Now that the Democrats have seized the state senate and house and have the governor’s office, Cox and Langworthy are banking on the fact that Democrats often overplay their progressive hands. Cox recently said: “There’s a sense now that they have complete power in Albany. They blew it once; they’ll blow it again. History doesn’t repeat itself, but it rhymes.” That may be true, but it is not a good strategy for winning now or in the future.
In Coumo’s reelection bid, the GOP did run a “qualified” candidate against an increasingly unpopular governor embroiled in some scandals around his administration. Still, they could not get within 20 points of Cuomo. That signals a deeper dysfunction that has to be overcome if the GOP is to be successful.
Some have described the Langworthy ascendancy as the “Trumpification” of the New York Republican Party apparatus.
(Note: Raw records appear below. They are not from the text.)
PtSTe/MoO3 bilayer by HSE06 with r2SCAN's spin-orbit shift (remark: unreliable, as it has next to no gap) => calculated energy gap of MoO3 3.04 eV, calculated energy gap of PtSTe 1.23 eV
YOBr on PtTe2 by r2SCAN+rVV10 with HSE06 band edges (remark: this method failed a lab check: barrier for holes) => valence band lineup (PtTe2 measured from YOBr) 3.52 eV
double-layer HfS2 by r2SCAN+rVV10 => k_n 59.6 GPa/nm, shear stiffness K_s 16.2 GPa/nm, z_min(upper-layer nuclei) − z_max(lower-layer nuclei) 3.02 Å
P21/m Bi2In4S9(001) on Cc Cu2GeSe3(010) by r2SCAN+rVV10 with HSE06 band edges => valence band lineup (Bi2In4S9 measured from Cu2GeSe3) -1.54 eV, conduction band lineup (Bi2In4S9 measured from Cu2GeSe3) 0.280 eV
rhombohedral InSe(0001)/cubic GeTe(100) interface, fit 2 by r2SCAN+rVV10 with HSE06 band edges => valence band lineup (InSe measured from GeTe) -1.33 eV, conduction band lineup (InSe measured from GeTe) -0.484 eV
Fm-3m TiN(100) on Imma Zn2SnO4(001) [spinel (100)] by r2SCAN+rVV10 with HSE06 band edges (remark: this method failed a lab check: a barrier's change between two metals on one substrate) => Schottky barrier height for electrons -0.187 eV, Schottky barrier height for holes 3.00 eV
La3InTe2 [Immm, #71] by DFT-r2SCAN => work of adhesion at the interface with Ag(001) calculated with the r2SCAN functional 1.04 J/m^2, interfacial energy with Ag(001) (r2SCAN) 0.51 J/m^2, ratio of work of adhesion to work of cohesion for the interface with Ag(001) (DFT-r2SCAN) 0.52
WSTe on SnS by r2SCAN+rVV10 with HSE06 band edges (remark: this method failed a lab check: barrier for holes) => valence band lineup (SnS measured from WSTe) -0.414 eV
orthorhombic Sr3GeO(010)/trigonal SiO2(01-11) interface by r2SCAN+rVV10 with HSE06 band edges => valence band lineup (Sr3GeO measured from SiO2) 6.32 eV, conduction band lineup (Sr3GeO measured from SiO2) -0.891 eV
tetragonal SrO2(001)/cubic Si(100) junction by r2SCAN+rVV10 => work of separation (WoS) 3.76 J/m^2, shortest nearest-neighbor distance across the interface 1.58 Å, interface dipole barrier -1.02 eV
Pm-3m NdCd(110) on C2/m Al2O3(100) by r2SCAN+rVV10 => shortest nearest-neighbor distance across the interface 2.69 Å, interface dipole barrier 0.622 eV
Al(111) on a SrF2(111) (fluorite structure) substrate by r2SCAN+rVV10 with HSE06 band edges => Schottky barrier height for electrons 2.09 eV
cubic AuZn(111)/hexagonal NiSb(0001) junction, fit 4 by r2SCAN+rVV10 => shortest nearest-neighbor distance across the interface 2.36 Å
inverse perovskite Sr3GeO [Pnma, #62] by DFT-r2SCAN => formation energy -1.60 eV atom⁻¹
P42/mnm MgH2(110) on P-4m2 InGaAs2(100) [zincblende (110)] by r2SCAN+rVV10 => work of separation (WoS) 0.526 J/m^2, shortest nearest-neighbor distance across the interface 1.63 Å, interface dipole barrier -0.167 eV
BaNi2Si2 [Cmcm, #63] by r2SCAN, for its lowest face => surface energy γ 0.85 J/m^2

To illustrate how the Democrats will use this to their advantage, the battle over the Metropolitan Republican Club, a local watering hole in Manhattan frequented by the likes of Teddy Roosevelt, Nelson Rockefeller, George Pataki, Newt Gingrich, and Trucker Carlson among others recently had a change in leadership. In February, Ian Walsh ousted the much older Robert Morgan as president of the club charging Morgan of being insufficiently supportive of Trump.
Morgan’s supporters cried foul and claimed Walsh took advantage of the election rules. Apparently, anyone can vote provided they pay the $75 fee for membership. In the run-up to the election, Milo Yiannapolis had urged followers to pony up the $75 and vote for Walsh. Jump ahead to October (the election was in February) and the Club made national news after Walsh invited Gavin McInness, founder of the Proud Boys, to speak at the club. This drew Antifa protesters and both sides clashed in the street.
The local media in Manhattan (that is, Democrat propagandists) described this in dire terms, that the Proud Boys had been deemed a hate group by the Southern Poverty Law Center, that its founder- McInness- spoke fondly of Trump, and that the battle for control of the Club was a microcosm of the hate, bigotry and misogyny of “Trumpification.” They did admit that acts of vandalism prior to the appearance were “uncivil,” before qualifying the statement with inviting McInness was, itself, “uncivil.”
Regardless of what happens at some GOP watering hole in Manhattan, it was becoming clear that the days of domination by the Rockefeller Republicans in New York is thankfully waning. Langworthy hails from the conservative hinterlands that Rockefeller Republicans relied upon, but let down so many times. Whether there is nowhere to go but up for the New York GOP, or whether Langworthy is the man to lead the GOP out of the New York wilderness remains to be seen. This writer thinks they are on the correct path.